Anne Keothavong, the British No 1, has earned a place in the main draw through her ranking. The next four Britons in the rankings, Elena Baltacha, Katie O'Brien, Mel South and Georgie Stoop, all receive wild cards, as do Michelle Larcher de Brito, the 16-year-old Portuguese who attracted so much attention with her grunting and screaming at the French Open, and the American Alexa Glatch.

In the men's event wild cards go to Alex Bogdanovic, who has lost all seven of his first-round matches at Wimbledon, Josh Goodall, James Ward and Dan Evans, as well as Spain's Juan Carlos Ferrero and Bulgaria's Grigor Dimitrov, last year's boys' champion.
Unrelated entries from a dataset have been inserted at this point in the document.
Relaxed structures from a DFT study of Zr on Mo's site in free-standing monolayer 2H-MoSe2

They can include metastable forms and reference structures, such as a clean host or a free molecule. Learned potentials proposed many of the starting structures, and made any amorphous part.

A slab (Mo35Se72Zr, charge -2), relaxed in HSE06:
108
Lattice="19.6876 0 0 -9.8438 17.05 0 0 0 19" pbc="T T F"
Se 0 2.002 7.799
Se -1.647 4.769 7.847
Se 1.647 4.769 7.847
Se -3.28 7.59 7.848
Se 0 7.592 7.848
Se 3.28 7.589 7.848
Se -4.911 10.415 7.847
Se -1.636 10.422 7.848
Se 1.637 10.421 7.848
Se 4.911 10.415 7.847
Se -6.537 13.239 7.847
Se 6.537 13.239 7.847
Se -3.268 13.253 7.848
Se 0.001 13.256 7.848
Se 3.269 13.254 7.848
Se -8.109 16.049 7.798
Se 8.112 16.049 7.799
Se -4.889 16.092 7.847
Se -1.631 16.095 7.847
Se 1.632 16.096 7.848
Se 4.89 16.092 7.847
Se 3.275 1.89 7.865
Se 6.564 1.891 7.853
Se 9.844 1.892 7.852
Se 13.124 1.891 7.853
Se 16.413 1.891 7.865
Se 4.92 4.738 7.853
Se 8.203 4.736 7.852
Se 11.485 4.736 7.852
Se 14.768 4.739 7.853
Se 6.56 7.579 7.852
Se 9.844 7.579 7.852
Se 13.127 7.579 7.852
Se 8.2 10.42 7.853
Se 11.487 10.42 7.853
Se 9.844 13.269 7.865
Zr 0.001 0 9.5
Mo 4.925 2.843 9.5
Mo 8.205 2.841 9.5
Mo 11.483 2.841 9.5
Mo 14.763 2.844 9.5
Mo -1.656 2.898 9.5
Mo 1.656 2.897 9.5
Mo -3.284 5.708 9.5
Mo 0 5.711 9.5
Mo 3.284 5.707 9.5
Mo 6.562 5.685 9.5
Mo 9.844 5.683 9.5
Mo 13.125 5.685 9.5
Mo -4.917 8.528 9.5
Mo -1.639 8.535 9.5
Mo 1.64 8.535 9.5
Mo 4.916 8.528 9.5
Mo 8.201 8.524 9.5
Mo 11.486 8.524 9.5
Mo -6.543 11.352 9.5
Mo -3.271 11.362 9.5
Mo 0 11.366 9.5
Mo 3.272 11.362 9.5
Mo 6.543 11.352 9.5
Mo 9.843 11.364 9.5
Mo -8.163 14.167 9.5
Mo -4.898 14.195 9.5
Mo -1.632 14.202 9.5
Mo 1.633 14.202 9.5
Mo 4.898 14.195 9.5
Mo 8.164 14.167 9.5
Mo -6.505 17.035 9.5
Mo -3.258 17.04 9.5
Mo 0 17.044 9.5
Mo 3.259 17.04 9.5
Mo 6.507 17.035 9.5
Se 3.275 1.891 11.135
Se 6.564 1.891 11.147
Se 9.844 1.892 11.147
Se 13.124 1.891 11.147
Se 16.413 1.89 11.135
Se 4.92 4.738 11.147
Se 8.203 4.736 11.147
Se 11.485 4.736 11.147
Se 14.768 4.739 11.147
Se 6.56 7.579 11.147
Se 9.844 7.579 11.148
Se 13.127 7.579 11.148
Se 8.2 10.42 11.147
Se 11.488 10.42 11.147
Se 9.844 13.269 11.135
Se 0 2.001 11.202
Se -1.647 4.769 11.153
Se 1.647 4.769 11.153
Se -3.28 7.59 11.152
Se 0 7.592 11.152
Se 3.28 7.589 11.152
Se -4.911 10.415 11.153
Se -1.636 10.422 11.152
Se 1.637 10.421 11.152
Se 4.911 10.415 11.153
Se -6.537 13.239 11.153
Se 6.537 13.239 11.153
Se -3.268 13.253 11.152
Se 0.001 13.256 11.152
Se 3.269 13.254 11.152
Se -8.109 16.049 11.202
Se 8.111 16.05 11.201
Se -4.889 16.092 11.153
Se -1.63 16.095 11.152
Se 1.632 16.096 11.152
Se 4.89 16.092 11.153

A slab (Mo35Se72Zr, charge +1, net moment 3 μB), relaxed in rev-vdW-DF2:
108
Lattice="19.8217 0 0 -9.9108 17.1661 0 0 0 19" pbc="T T F"
Se 3.301 1.905 7.84
Se 6.614 1.91 7.825
Se 9.911 1.91 7.821
Se 13.209 1.91 7.824
Se 16.523 1.905 7.84
Se 0 2.032 7.8
Se -1.665 4.823 7.815
Se 1.666 4.823 7.816
Se 4.961 4.773 7.827
Se 8.261 4.77 7.826
Se 11.561 4.77 7.825
Se 14.861 4.773 7.825
Se -3.307 7.643 7.823
Se 0.001 7.648 7.826
Se 3.309 7.642 7.825
Se 6.61 7.628 7.824
Se 9.911 7.627 7.827
Se 13.212 7.629 7.822
Se -4.946 10.479 7.822
Se -1.647 10.492 7.821
Se 1.649 10.492 7.823
Se 4.947 10.479 7.825
Se 8.258 10.483 7.828
Se 11.563 10.483 7.827
Se -6.567 13.311 7.814
Se -3.286 13.341 7.823
Se 0.001 13.346 7.82
Se 3.288 13.341 7.824
Se 6.567 13.311 7.815
Se 9.911 13.355 7.84
Se -8.148 16.149 7.8
Se 8.151 16.149 7.8
Se -4.9 16.197 7.812
Se -1.637 16.209 7.821
Se 1.639 16.209 7.821
Se 4.902 16.197 7.814
Zr 0.002 -0.002 9.5
Mo 9.912 0.004 9.498
Mo 13.192 -0.001 9.498
Mo -1.669 2.947 9.5
Mo 1.671 2.946 9.5
Mo 4.96 2.863 9.5
Mo 8.264 2.861 9.499
Mo 11.558 2.861 9.498
Mo 14.862 2.864 9.499
Mo -3.314 5.743 9.5
Mo 0 5.746 9.501
Mo 3.315 5.742 9.502
Mo 6.61 5.726 9.501
Mo 9.911 5.722 9.5
Mo 13.213 5.726 9.499
Mo -1.653 8.593 9.501
Mo 1.655 8.593 9.502
Mo 4.959 8.581 9.502
Mo 8.257 8.579 9.502
Mo 11.565 8.579 9.5
Mo 14.863 8.581 9.5
Mo -6.594 11.425 9.5
Mo -3.295 11.436 9.499
Mo 0.001 11.444 9.5
Mo 3.296 11.437 9.501
Mo 6.595 11.424 9.502
Mo 9.911 11.44 9.501
Mo -8.193 14.245 9.5
Mo 8.194 14.245 9.501
Mo -4.934 14.293 9.498
Mo -1.641 14.301 9.498
Mo 1.642 14.302 9.499
Mo 4.935 14.293 9.5
Mo -6.521 17.138 9.499
Mo 6.524 17.139 9.499
Mo -3.279 17.164 9.498
Se 3.301 1.904 11.159
Se 6.615 1.909 11.173
Se 9.912 1.91 11.176
Se 13.208 1.91 11.172
Se 16.522 1.906 11.159
Se 0 2.031 11.2
Se -1.666 4.823 11.186
Se 1.666 4.822 11.186
Se 4.962 4.771 11.175
Se 8.262 4.769 11.173
Se 11.561 4.769 11.173
Se 14.861 4.772 11.174
Se -3.308 7.643 11.177
Se 0 7.648 11.177
Se 3.308 7.642 11.179
Se 6.61 7.627 11.179
Se 9.912 7.627 11.174
Se 13.213 7.628 11.177
Se -4.945 10.48 11.177
Se -1.648 10.493 11.178
Se 1.648 10.493 11.179
Se 4.946 10.48 11.179
Se 8.259 10.483 11.175
Se 11.564 10.483 11.174
Se -6.566 13.312 11.184
Se -3.286 13.342 11.174
Se 0 13.347 11.177
Se 3.287 13.342 11.176
Se 6.567 13.312 11.186
Se 9.911 13.355 11.161
Se -8.148 16.149 11.199
Se 8.151 16.15 11.2
Se -4.899 16.196 11.184
Se -1.637 16.209 11.175
Se 1.638 16.21 11.175
Se 4.901 16.198 11.185

A slab (Mo35Se72Zr, net moment 2 μB), relaxed in rev-vdW-DF2:
108
Lattice="19.8217 0 0 -9.9108 17.1661 0 0 0 19" pbc="T T F"
Se 3.312 1.912 7.828
Se 6.614 1.908 7.83
Se 9.91 1.908 7.828
Se 13.211 1.908 7.829
Se 16.527 1.904 7.846
Se -0.003 2.027 7.784
Se -1.662 4.822 7.817
Se 1.666 4.802 7.831
Se 4.96 4.774 7.829
Se 8.261 4.769 7.827
Se 11.561 4.768 7.829
Se 14.862 4.772 7.827
Se -3.306 7.642 7.827
Se 0.002 7.647 7.825
Se 3.305 7.642 7.822
Se 6.608 7.628 7.828
Se 9.91 7.628 7.83
Se 13.213 7.629 7.826
Se -4.946 10.482 7.827
Se -1.648 10.493 7.824
Se 1.648 10.491 7.825
Se 4.945 10.48 7.825
Se 8.258 10.486 7.829
Se 11.563 10.485 7.828
Se -6.565 13.315 7.816
Se -3.287 13.344 7.825
Se -0.001 13.347 7.825
Se 3.286 13.341 7.826
Se 6.564 13.312 7.813
Se 9.913 13.361 7.847
Se -8.157 16.15 7.784
Se -4.919 16.207 7.831
Se -1.64 16.207 7.822
Se 1.637 16.208 7.825
Se 4.9 16.195 7.814
Se 8.159 16.154 7.813
Zr 0.04 0.022 9.499
Mo 3.35 0.006 9.5
Mo 9.909 -0.001 9.502
Mo -1.658 2.946 9.5
Mo 1.68 2.897 9.5
Mo 4.961 2.864 9.501
Mo 8.263 2.865 9.501
Mo 11.56 2.859 9.501
Mo 14.864 2.865 9.501
Mo -3.313 5.74 9.501
Mo -0.003 5.749 9.501
Mo 6.612 5.723 9.501
Mo 9.91 5.721 9.502
Mo 13.213 5.725 9.502
Mo 3.314 5.75 9.501
Mo -1.65 8.593 9.502
Mo 1.654 8.59 9.502
Mo 4.953 8.582 9.502
Mo 8.257 8.582 9.502
Mo 11.565 8.58 9.502
Mo 14.864 8.582 9.502
Mo -6.596 11.427 9.501
Mo -3.294 11.44 9.502
Mo 0 11.444 9.502
Mo 3.296 11.437 9.502
Mo 6.592 11.426 9.501
Mo 9.913 11.44 9.501
Mo 8.184 14.246 9.5
Mo -8.186 14.256 9.501
Mo -4.934 14.288 9.501
Mo -1.644 14.303 9.502
Mo 1.642 14.301 9.502
Mo 4.934 14.292 9.501
Mo 6.519 17.132 9.501
Mo -3.274 17.161 9.501
Mo 3.28 17.162 9.501
Se 3.311 1.912 11.173
Se 6.614 1.908 11.173
Se 9.91 1.908 11.175
Se 13.211 1.908 11.173
Se 16.527 1.904 11.155
Se -0.003 2.026 11.216
Se -1.662 4.821 11.185
Se 1.666 4.801 11.171
Se 4.959 4.774 11.173
Se 8.261 4.769 11.176
Se 11.561 4.768 11.174
Se 14.862 4.771 11.175
Se -3.306 7.641 11.176
Se 0.002 7.646 11.178
Se 3.305 7.642 11.181
Se 6.608 7.628 11.175
Se 9.91 7.628 11.174
Se 13.213 7.628 11.177
Se -4.946 10.482 11.176
Se -1.648 10.493 11.179
Se 1.648 10.491 11.178
Se 4.945 10.48 11.178
Se 8.258 10.487 11.174
Se 11.563 10.485 11.175
Se -6.566 13.316 11.186
Se -3.288 13.344 11.178
Se -0.001 13.347 11.178
Se 3.287 13.342 11.176
Se 6.565 13.312 11.188
Se 9.913 13.361 11.154
Se -8.157 16.15 11.216
Se -4.92 16.208 11.171
Se -1.64 16.208 11.181
Se 1.638 16.208 11.178
Se 4.901 16.195 11.188
Se 8.16 16.154 11.187

A slab (Mo35Se72Zr, charge -1, net moment 1 μB), relaxed in rev-vdW-DF2:
108
Lattice="19.8217 0 0 -9.9108 17.1661 0 0 0 19" pbc="T T F"
Se 3.307 1.906 7.834
Se 6.612 1.906 7.828
Se 9.911 1.906 7.827
Se 13.216 1.906 7.827
Se 0 2.014 7.796
Se -1.658 4.822 7.811
Se 1.663 4.802 7.825
Se 4.956 4.772 7.83
Se 8.26 4.769 7.827
Se 11.564 4.768 7.829
Se 14.868 4.768 7.827
Se -3.304 7.642 7.826
Se 0.003 7.647 7.824
Se 3.305 7.642 7.822
Se 6.606 7.63 7.829
Se 9.911 7.628 7.827
Se 13.216 7.629 7.827
Se -4.947 10.487 7.823
Se -1.649 10.494 7.823
Se 1.648 10.492 7.824
Se 4.945 10.483 7.822
Se 8.256 10.488 7.83
Se 11.566 10.487 7.828
Se -6.589 13.331 7.828
Se -3.293 13.345 7.824
Se -0.001 13.347 7.823
Se 3.29 13.341 7.824
Se 6.584 13.325 7.826
Se 9.913 13.348 7.833
Se -8.168 16.16 7.758
Se -4.928 16.206 7.828
Se -1.644 16.206 7.823
Se 1.641 16.207 7.826
Se 4.907 16.191 7.812
Se 8.167 16.159 7.797
Se 16.538 1.896 7.855
Mo 1.678 2.908 9.5
Mo 4.961 2.862 9.5
Mo 8.263 2.862 9.499
Mo 11.564 2.857 9.499
Mo 14.866 2.861 9.499
Mo -1.645 2.956 9.5
Mo -3.307 5.74 9.499
Mo -0.003 5.749 9.499
Mo 3.309 5.75 9.5
Mo 6.609 5.723 9.499
Mo 9.911 5.722 9.499
Mo 13.218 5.723 9.499
Mo -4.954 8.586 9.499
Mo -1.65 8.594 9.499
Mo 1.654 8.592 9.499
Mo 4.951 8.586 9.5
Mo 8.259 8.581 9.499
Mo 11.564 8.579 9.499
Mo -6.591 11.428 9.499
Mo -3.296 11.441 9.499
Mo -0.001 11.444 9.499
Mo 3.297 11.438 9.499
Mo 6.587 11.425 9.5
Mo 9.912 11.438 9.5
Mo -8.236 14.27 9.5
Mo -4.936 14.294 9.499
Mo -1.645 14.3 9.499
Mo 1.644 14.298 9.499
Mo 4.931 14.294 9.499
Mo 8.232 14.259 9.5
Zr -9.863 17.139 9.5
Mo 6.529 17.113 9.5
Mo -6.566 17.163 9.5
Mo -3.281 17.16 9.499
Mo -0.002 17.163 9.499
Mo 3.286 17.16 9.499
Se 16.538 1.896 11.144
Se 3.308 1.906 11.166
Se 6.612 1.906 11.17
Se 9.912 1.906 11.171
Se 13.216 1.906 11.171
Se 0 2.015 11.203
Se -1.658 4.822 11.188
Se 1.663 4.802 11.174
Se 4.956 4.772 11.169
Se 8.26 4.769 11.171
Se 11.564 4.768 11.169
Se 14.868 4.768 11.171
Se -3.304 7.642 11.172
Se 0.002 7.647 11.174
Se 3.304 7.642 11.177
Se 6.607 7.63 11.17
Se 9.911 7.628 11.171
Se 13.216 7.629 11.171
Se -4.946 10.487 11.175
Se -1.649 10.494 11.175
Se 1.648 10.493 11.174
Se 4.945 10.483 11.177
Se 8.256 10.488 11.169
Se 11.566 10.487 11.17
Se -6.588 13.331 11.171
Se -3.293 13.345 11.175
Se -0.001 13.347 11.175
Se 3.29 13.341 11.174
Se 6.584 13.325 11.174
Se 9.913 13.348 11.166
Se -8.167 16.159 11.242
Se -4.928 16.206 11.171
Se -1.644 16.206 11.175
Se 1.64 16.207 11.172
Se 4.906 16.191 11.187
Se 8.167 16.159 11.203

A slab (Mo35Se72Zr, charge -2), relaxed in rev-vdW-DF2:
108
Lattice="19.8217 0 0 -9.9108 17.1661 0 0 0 19" pbc="T T F"
Se 3.295 1.902 7.844
Se 6.606 1.903 7.832
Se 9.911 1.904 7.829
Se 13.216 1.904 7.828
Se 16.528 1.902 7.841
Se 0.001 2.007 7.777
Se -1.656 4.802 7.822
Se 1.657 4.8 7.825
Se 4.951 4.769 7.833
Se 8.257 4.768 7.832
Se 11.564 4.769 7.83
Se 14.87 4.771 7.829
Se -3.301 7.642 7.825
Se 0.001 7.645 7.825
Se 3.302 7.64 7.827
Se 6.604 7.631 7.832
Se 9.91 7.632 7.832
Se 13.217 7.633 7.83
Se -4.945 10.488 7.826
Se -1.648 10.493 7.825
Se 1.648 10.492 7.826
Se 4.945 10.486 7.826
Se 8.256 10.493 7.833
Se 11.565 10.494 7.833
Se -6.582 13.331 7.826
Se -3.291 13.344 7.826
Se 0 13.346 7.825
Se 3.291 13.343 7.824
Se 6.582 13.33 7.824
Se 9.912 13.362 7.843
Se -8.17 16.162 7.78
Se -4.924 16.2 7.825
Se -1.643 16.205 7.825
Se 1.643 16.204 7.823
Se 4.925 16.2 7.821
Se 8.174 16.162 7.777
Zr 0 0 9.5
Mo -1.66 2.917 9.498
Mo 1.661 2.915 9.5
Mo 4.956 2.861 9.502
Mo 8.26 2.859 9.501
Mo 11.563 2.858 9.498
Mo 14.866 2.862 9.497
Mo -3.304 5.746 9.499
Mo 0 5.75 9.5
Mo 3.304 5.745 9.502
Mo 6.605 5.723 9.502
Mo 9.911 5.722 9.501
Mo 13.217 5.724 9.499
Mo -4.949 8.587 9.501
Mo -1.65 8.594 9.5
Mo 1.65 8.593 9.501
Mo 4.949 8.587 9.502
Mo 8.257 8.584 9.502
Mo 11.565 8.584 9.501
Mo -6.587 11.432 9.502
Mo -3.294 11.44 9.501
Mo 0 11.444 9.5
Mo 3.294 11.44 9.501
Mo 6.587 11.431 9.501
Mo 9.911 11.444 9.502
Mo -8.218 14.269 9.502
Mo -4.931 14.292 9.502
Mo -1.643 14.298 9.5
Mo 1.644 14.298 9.499
Mo 4.931 14.292 9.499
Mo 8.218 14.269 9.5
Mo -6.554 17.147 9.502
Mo 6.555 17.146 9.497
Mo -3.282 17.155 9.501
Mo 0.001 17.159 9.499
Mo 3.283 17.155 9.497
Se 3.294 1.902 11.159
Se 6.607 1.903 11.171
Se 9.912 1.904 11.169
Se 13.217 1.903 11.167
Se 16.528 1.902 11.153
Se -0.001 2.007 11.221
Se -1.658 4.801 11.176
Se 1.656 4.8 11.177
Se 4.951 4.769 11.171
Se 8.258 4.767 11.171
Se 11.565 4.767 11.169
Se 14.871 4.769 11.168
Se -3.301 7.641 11.175
Se 0 7.644 11.176
Se 3.301 7.641 11.177
Se 6.604 7.631 11.172
Se 9.911 7.631 11.171
Se 13.217 7.631 11.17
Se -4.944 10.487 11.177
Se -1.647 10.493 11.176
Se 1.648 10.493 11.176
Se 4.944 10.487 11.177
Se 8.256 10.494 11.171
Se 11.566 10.494 11.171
Se -6.582 13.331 11.178
Se -3.29 13.344 11.176
Se 0.001 13.347 11.175
Se 3.291 13.345 11.175
Se 6.582 13.332 11.176
Se 9.91 13.363 11.16
Se -8.172 16.163 11.223
Se -4.923 16.201 11.179
Se -1.641 16.205 11.175
Se 1.644 16.205 11.173
Se 4.925 16.201 11.174
Se 8.172 16.163 11.22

Andy Murray, the only British man in the main draw through his ranking, will play his first singles match here at this year's Aegon Championships tomorrow. The world No 3, who faces Italy's Andreas Seppi, partnered Lleyton Hewitt last night in a 3-6, 6-3, 12-10 doubles victory over Andy Roddick and Rajeev Ram.

All the Britons in qualifying failed to make it into the main draw, while the two who received wild cards, Goodall and Ward, both fell at the first hurdle. Goodall was beaten 6-3, 7-6 by Luxembourg's Gilles Muller, while Ward went down 6-2, 6-3 to Marcos Baghdatis.